We developed a unique suitability modelling approach to not only support Kitasoo/Xai’xais governance of their Territory but also as a generalizable framework that could be used by other Nations in the context of co-governance or Indigenous-led governance. This approach draws from a diverse range inputs including, field survey, archived archaeological site reports, local and Indigenous Knowledge, remotely sensed satellite and LiDAR data to model landscape suitability for CMTs, a key biocultural indicator. We found that Elevation and the cultural variables are among the most powerful predictors for CMT distribution in KX Territory. In particular, the Cost-Distance Submodel is more influential than Slope alone, which indicates that cumulative impediments (costs) to harvesters to reach a site in the form of slope are more likely to affect the suitability of a given area for bark harvesting compared to specific site (cell) level conditions (Table 3). LiDAR-derived Elevation and CHM were also important contributors to predict CMT suitability. Slope, Aspect, Canopy Cover of both yellow-cedar and redcedar, however, were not highly influential in predicting CMT suitability. Our final model based on best-fit (principal) weights provides a continuous heatmap of CMT suitability throughout the study area (Fig. 3), and performed well to identify known CMT occurrence from both recent surveys and from RAAD (Fig. 4). Finally, by comparing our principal weights CMT model with the commercial timber harvesting landbase, we find that the proportion of high suitability areas is much greater within the THLB than outside.
The model provides a vehicle to combine local and Indigenous knowledge with biophysical data to collectively provide evidence-based predictions for the occurrence of culturally important features. Accordingly, the model illustrates how biocultural stewardship can draw on both ancient knowledge and contemporary computing approaches. We also acknowledge several limitations and trade-offs. The development of the KX field surveys employed a nonrandom sampling strategy, owing to logistical constraints and the difficulty in conducting grid- or census-based methods in this largely roadless landscape. Clearly, if financial and time resources are abundant, census-based surveys provide a better approach for many suitability modelling endeavours (Muir and Moon 2000; Store and Jokimäki 2003). Additionally, although the contributions of existing data from previous archaeological survey efforts greatly increased our sample size and provided valuable occurrence data for regions that were difficult to access during our field season, the accuracy of the georeferenced points was unknown. Confidence in the models could be improved by ground-truthing the spatial accuracy of a subset of the georeferenced CMT locations from RAAD as well as information derived from satellite imagery. Lastly, incorporating community-based interviews that more explicitly informed the models on harvester preferences and laws might improve model performance.
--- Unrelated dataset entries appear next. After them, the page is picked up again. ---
gas-phase dissociative ionization e⁻ + Si(nBu)Cl2 → Si(nBu)Cl + Cl⁺ + 2 e⁻
functional: r2SCAN-D4//ωB97X-D3(BJ)
remark: not checked against measurements
thermochemical onset at 0 K: 16.69 eV

gaseous CF2Br2, name: dibromodifluoromethane
functional: PBE0-D3(BJ)//ωB97X-D3(BJ)
IE_v: 10.71 eV
adiabatic ionization energy: 10.39 eV

vacant Ge site near the interface between a SiO₂ layer and the underlying Si₀.₇₅Ge₀.₂₅(001) held at the in-plane lattice constant of Si, at a depth of 7.7 Å in the Si₀.₇₅Ge₀.₂₅ from interface 1, with 1 Ge + 3 Si as nearest neighbors
functional: HISS
remark: one site in one model; the same calculation in HSE06 missed its lab check
thermodynamic charge-state transition energy (+1/0) from the valence band top of Si₀.₇₅Ge₀.₂₅: 0.29 eV

gas-phase dissociative ionization e⁻ + Ru(acac) → Ru + acac⁺ (rearranged) + 2 e⁻, acac: acetylacetonato
functional: CCSD(T)//ωB97X-D3(BJ)
remark: not checked against measurements; a ground state's spin is unsure; an atom's spin-orbit lowering may be too small
thermochemical onset at 0 K: 11.69 eV

short-circuited SrRuO₃/BaTiO₃/SrRuO₃ (001) capacitor with a tetragonal P4mm film and RuO₂-terminated electrodes, 17 cation planes thick, ending in BaO, cubic perovskite SrRuO3 strained to fit the film, abrupt single-domain model, with Ca in place of all the outermost cations at its top interface
functional: TASK on r2SCAN+rVV10 geometries
remark: not checked against measurements; sensitive to spin; a band edge is near the Fermi level in r2SCAN+rVV10, so carriers may spill into the film
difference in average electron barrier height of the two interfaces (polarization up minus down): 0.05 eV

orthorhombic (oIII, Pca2_1) HfO₂ with 3.12% of its oxygen sites left vacant without charge compensation, (001) film at 0% biaxial strain, Hf32O62 cell, uniform polarization reversal with the polar and spacer layers swapping roles
functional: r²SCAN
remark: not checked against measurements
energy of the switched state referenced to the as-built state, dopants staying on the same sites: 14.8 meV per formula unit
spontaneous polarization P_s (half the switched charge along c): 52.5 μC/cm2

beta-Ga2O3 in C2/m, Mg on Ga's site next to a vacancy of O, charge 0, spin 1/2, on the O site with 3 Ga at a mean 1.91 Å and the Ga site with 6 O at a mean 2.00 Å, about C1 symmetry, nucleus: O with 3 Ga at 1.84 to 1.95 Å, 1.84 Å from the atom with the most spin
functional: HSE
remark: this charge is never the stable one
net p-electron spin within the atom's projector augmented-wave sphere: 0.048 electrons

ZnEt2 on the adsorbate-free Pt(111) surface, coverage 0.94 per nm², reacted: split into ZnC2H5 (on Pt) and C2H5 (on Pt), 1 Zn-C bond opened
functional: rev-vdW-DF2
minimum C-Pt distance between adsorbate C and surface Pt: 2.09 Å

InGaZnO₄ with an amorphous structure, Zn atom (bonded to 4 O; 3.76 Å from the defect) at interstitial H (charge -1; as a hydroxyl; nearest metals Zn at 2.3 Å, In at 2.4 Å, Zn at 2.4 Å, Zn at 2.5 Å and Zn at 2.8 Å)
functional: r²SCAN
remark: not checked against measurements; a learned potential made the glass; it may ionize in a larger cell; metals trap two of the electrons, and in HSE06 such forms are almost never as stable as charge +1; includes a lasting rearrangement of the glass; without the cell's charged background, about 0.2 eV higher per unit of positive charge; with the core hole its sign may differ
Zn 1s XPS binding energy shift (initial-state approximation) referenced to the mean of all Zn sites in the defect-free film: 0.33 eV
initial-state chemical shift of the Zn 1s XPS binding energy from the same atom's defect-free value: 0.18 eV

gas-phase protolysis Ru(EtCp)(dmpd) + N2H4 → Ru(NH2NH)(EtCp) + Hdmpd, Hdmpd: 2,4-dimethyl-1,3-pentadiene, dmpd: 2,4-dimethylpentadienyl
functional: ωB97M-V//ωB97X-D3(BJ)
remark: this method missed its lab check on activation energies; the saddle lies below the separated products
enthalpic barrier at 298 K from infinitely separated reactants along the singlet reaction path: 88.7 kJ mol⁻¹

Mo3Si in Pm-3n, Ti on Si's site
functional: RPBE + defect scattering theory
remark: not checked against measurements
residual resistivity per atomic percent in the dilute limit: 9.11 μΩ cm per at.%

yttrium-doped Hf₀.₅Zr₀.₅O₂ in the polar Pca2_1 phase, Y on 6.25% of cation sites with compensating V_O on 1.56% of O sites, Hf₁₅Zr₁₅Y₂O₆₃ SQS (one configuration), (001) film strained biaxially by -1%, collective polarization reversal, anions crossing the cation planes, Pbcm-mediated
functional: HSE06 on r2SCAN+rVV10 geometries
calculated energy band gap (at the transition state): 4.90 eV

monoclinic HfO₂ in No. 14, Cr at an interstitial site, lowest-energy structure on the migration pathway
functional: HSE
remark: a rival form or path lies close; the supercell may bias an open shell's anisotropy; not checked against measurements
lowest principal value of the defect elastic dipole, q = +3, Fermi energy at the valence-band maximum (expansion positive): -6.3 eV
middle principal elastic dipole moment at charge +3, Fermi level at VBM (sign convention: positive expands the crystal): 14.1 eV
largest elastic dipole eigenvalue at charge +3, Fermi energy at the valence-band maximum (positive if the lattice expands): 22.0 eV

[Zn(NH₃)(OH)(H₂O)₃]⁺(aq), TBPY-5 geometry, singlet spin state
functional: B3LYP-D4/C-PCM with no outer waters
harmonic wavenumber of the highest-frequency mode: 3834 cm-1

the third transition state in the aqueous cleavage of the Si-F bond of Si(OH)3-F by water (helped by NH3), 3 further explicit waters, etchant at 1 mol/L, associative path; at this point: Si-F breaks
functional: ωB97M-V/SMD//B3LYP-D4
Si–F(leaving group) Wiberg bond index: 0.18
q_IAO(central Si): 1.92 e
IAO-derived partial atomic charge on the F being displaced: -0.72 e

bare Ru(0001), reaction HfCp(NMe2)3 → C11H22HfN3* + H* (by C-H scission; HfCp(NMe2)3 = (cyclopentadienyl)tris(dimethylamido)hafnium) at a full inhibitor layer of isopropanol (bound by iPrOH → C3H7O* + ½ H2; 3.8 per nm²), 1.57 nm² cell, gas at 10 Pa
functional: transition-state theory on rev-vdW-DF2//r2SCAN+rVV10
remark: not checked against measurements; the inhibitors move aside, over an unknown barrier; with estimated vibrations
Arrhenius activation energy at 250 °C, relative to the adsorbed state: 1.15 eV
log10 of the surface reaction rate constant relative to the adsorbed state, k in s⁻¹, T = 250 °C: -2.8
log10 of the reverse rate constant in s⁻¹ at 250 °C: 6.7
decadic logarithm of the reaction probability per incident molecule at 250 °C: -17.7

AlN(101̄0)-supported Pd_4 cluster (bare support), minimum-energy configuration found, non-reacted with the surface
functional: rev-vdW-DF2
remark: the same calculation in r2SCAN+rVV10 missed its lab check
average adatom–adatom binding energy per atom of the cluster, isolated-adatom reference (positive = attractive): 0.33 eV
energy required to detach a single atom from the cluster onto the bare surface as an isolated adatom: 0.65 eV
excess energy per atom relative to the bulk metal: 0.86 eV
binding energy per atom relative to free atoms (positive = bound): 3.16 eV
energy required to break up into separate 2- and 2-atom clusters on the surface: 0.62 eV

zinc-blende SiGe in F-43m, C on Si's site next to interstitial H, an ordered alloy, charge 0, spin 1/2, about C3v symmetry, nucleus: Si with 4 Ge at 2.35 to 2.40 Å, 2.35 Å from the atom with the most spin, mean of 3 alike
functional: DD-PBE0 on HSE06 geometries
Voronoi spin population of the atom: 0.023 electrons

SiHCH₃* dissociation to CH₃* + SiH* on NiSi₂(111)-Si
functional: RPBE//rev-vdW-DF2
remark: not checked against measurements
ΔE of reaction with adsorbates at infinite separation: -0.20 eV

I2 stacking fault on (0001) in a random wurtzite Ga0.833Sc0.167N alloy, unsegregated
functional: r²SCAN
fault-normal expansion: 0.049 Å

amorphous Ga-Zn mixed oxide with a molar Ga-to-Zn ratio of 1:5, O atom (bonded to 1 Ga and 3 Zn; 2.72 Å from the defect) at an O vacancy holding one H (charge -1; as H on metal; the missing O was bonded to 2 Ga and 1 Zn; nearest metals Ga at 1.7 Å, Zn at 1.8 Å, Ga at 2.5 Å, Zn at 3.1 Å and Zn at 3.3 Å)
functional: LAK on r2SCAN geometries
remark: such values missed their lab check; a learned potential made the glass; metals trap two of the electrons, and in HSE06 such forms are almost never as stable as charge +1; the sign means little, as η is near 1
oxygen-17 quadrupolar coupling C_Q: -2.26 MHz

(benzene)(1,3-cyclohexadiene)ruthenium adsorbed on 4H-SiC(0001), with one OH on each top Si atom, coverage 1.02 per nm², intact
functional: HSE06-D3//r2SCAN+rVV10
remark: not checked against measurements; an idealized termination
adsorption energy, negative when adsorption is favourable: -0.66 eV

diamond cubic Si in Fd-3m, vacancy of Si next to interstitial O, net spin 0 μB at charge 0 and 1 μB at charge -1
functional: HISS
remark: a lower electronic state was found; such values missed their lab check
FWHM at 0 K of the luminescence from electron capture by a centre of charge 0: 0.14 eV
free-to-bound emission linewidth at 0 K (hole capture in charge state -1): 0.11 eV

zinc-blende GaSb, substitutional Ti on the Ga site
functional: DD-RSH-CAM
remark: an unsure finite-size correction; spin-orbit coupling matters here, and is left out; less sure for a partly filled d or f shell; this method missed its lab check
ε(0/-) − E_v: 0.45 eV
E_c − ε(0/-): 0.57 eV

silicon-rich hydrogenated amorphous silicon nitride (SiN:H) with 13% H (modelled as Si52N56H16), reaction Si-N + NH3 → Si-NH2 + H-N of one molecule with one Si-N bond, at one 1.83 Å bond picked for a low product, with the attacked Si bonded to 3 N and 1 Si, and the leaving N to 3 Si at angles of 114° and 125° to the bond
functional: transition-state theory on r2SCAN+rVV10
remark: not checked against measurements; the glass is a bond-switching model; no tunnelling or back reaction
log10(A/s⁻¹) at 25 °C (ZPE term included in A): 14.2
log10 of the first-order rate constant in s⁻¹ at 400 °C for a molecule adjacent to the bond: 4.3
decadic logarithm of the rate in s⁻¹, normalised per bond, with the dissolved molecules in equilibrium with 1 bar of gas at 400 °C: -0.8
log10(A/s⁻¹) at 400 °C (ZPE term included in A): 13.4
log10 of the first-order rate constant in s⁻¹ at 900 °C for a molecule adjacent to the bond: 7.9
decadic logarithm of the rate in s⁻¹, normalised per bond, with the dissolved molecules in equilibrium with 1 bar of gas at 900 °C: 1.5

a-SiO₂-coated a-InGaZnO₄, O vacancy with added H (charge +3; 6.3 Å into the amorphous InGaZnO4 from the interface; nearest its centre are H at 0.0 Å, O at 1.0 Å and O at 1.6 Å) in a stack
functional: PBEsol on HSE06 geometries
remark: atoms' shifts narrowly missed their lab check; one small model of the interface; includes a wider rearrangement of the stack; atoms move off their sites; the passivant doesn't stay bonded at the defect
defect-induced O 1s BE shift in the initial-state approximation (one atom, 2.8 Å from the defect center): 0.86 eV
defect-induced In 3d BE shift in the initial-state approximation (one atom, 2.8 Å from the defect center): 0.55 eV
defect-induced In 3d BE shift in the initial-state approximation (one atom, 2.9 Å from the defect center): 0.75 eV
defect-induced Zn 2p BE shift in the initial-state approximation (one atom, 3.0 Å from the defect center): 1.54 eV
defect-induced initial-state O 1s binding-energy shift for one atom 3.1 Å from the defect center (lower-valued of 2 site types at that distance): 0.42 eV
initial-state ΔBE(O 1s) due to the defect (single atom, higher ΔBE of 2 site types 3.1 Å from defect center): 0.72 eV

gaseous Ru(allyl)(CO), name: (allyl)(carbonyl)ruthenium
functional: ωB97M-V//ωB97X-D3(BJ)
remark: not checked against measurements; unsure, as CCSD(T) disagrees; a ground state's spin is unsure
adiabatic electron affinity (EA_a): 0.83 eV

gas-phase protolysis Ru(C2H5)Cp(CO)2 + N2H4 → Ru(NH2NH)Cp(CO)2 + C2H6
functional: PBE0-D3(BJ)//ωB97X-D3(BJ)
remark: the same calculation in ωB97M-V missed its lab check on activation energies
enthalpic barrier at 298 K from infinitely separated reactants along the singlet reaction path: 203.8 kJ mol⁻¹

tetragonal PbTiO3 in P4mm, Al on Pb's site
functional: r2SCAN with HSE06 band edges + a polaron self-interaction correction
remark: the host's gap is unsure; this method missed its lab check
ε(+/0) − E_v: 2.88 eV
E_c − ε(+/0): 0.18 eV

the gas-phase ligand exchange ZrF4 + AlH3 → ZrHF3 + AlH2F
functional: CCSD(T)//ωB97X-D3(BJ)
remark: not checked against measurements
molar reaction enthalpy Δ_rH at T = 298 K: 30.2 kJ mol⁻¹

fourth intermediate in the aqueous cleavage of the Si-O bond of SiF3-OB(OH)3⁻ (a cluster model of borosilicate glass) by HF, 3 further explicit waters, etchant at 1 mol/L, associative path; at this point: adduct
functional: ωB97M-V/SMD//B3LYP-D4
Si–O(leaving group) Wiberg bond index: 0.39
q_IAO(central Si): 1.98 e
IAO-derived partial atomic charge on the O being displaced: -0.73 e

TiN(111), with a full layer of O in the places of the next N, and H on one O in three versus amorphous HfO2 with 6.7 OH per nm², initial uptake of tetrakis(dimethylamido)hafnium after the inhibitor trimethoxy(propyl)silane (100 Pa; a full layer wherever it stays), precursor at 10 Pa
functional: transition-state theory on optB88-vdW//r2SCAN+rVV10 (no better than guessing on published processes)
remark: r2SCAN+rVV10 missed its lab check on sticking probabilities; first steps on ideal surfaces, not a film's selectivity; one patch of a glass that a learned potential made; the limits are for a further step that takes 1 s or no time; this approach missed its lab check on selectivity; uptake on oxidised TiN may be too high
lower limit of the base-10 logarithm of the rate of uptake on oxidised TiN relative to that on HfO₂ at 150 °C: -13.6
upper limit of the base-10 logarithm of the uptake rate on oxidised TiN relative to HfO₂ at 150 °C: -3.3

The predictive power of the cultural variables in our model demonstrates the importance of incorporating local perspectives in suitability modelling of biocultural indicators. For example, other CMT potential models often use a “distance from shoreline” variable, where our work benefitted from Indigenous Knowledge and local perspectives to create a finer-tuned Cost-Distance Submodel. The design of both the Cost-Distance Submodel and the Distance from Known Habitation Sites variables were led and informed by local and Indigenous Knowledge to ensure that our approach offered a more detailed and culturally resonate perspective than the simple “distance from shoreline” variable. The somewhat lower standard deviation for our Cost-Distance Submodel suggests its use also provided less uncertainty than Elevation. Importantly these variables reflect the long history of KX biocultural stewardship and offered key information to predict the suitability of CMT locations.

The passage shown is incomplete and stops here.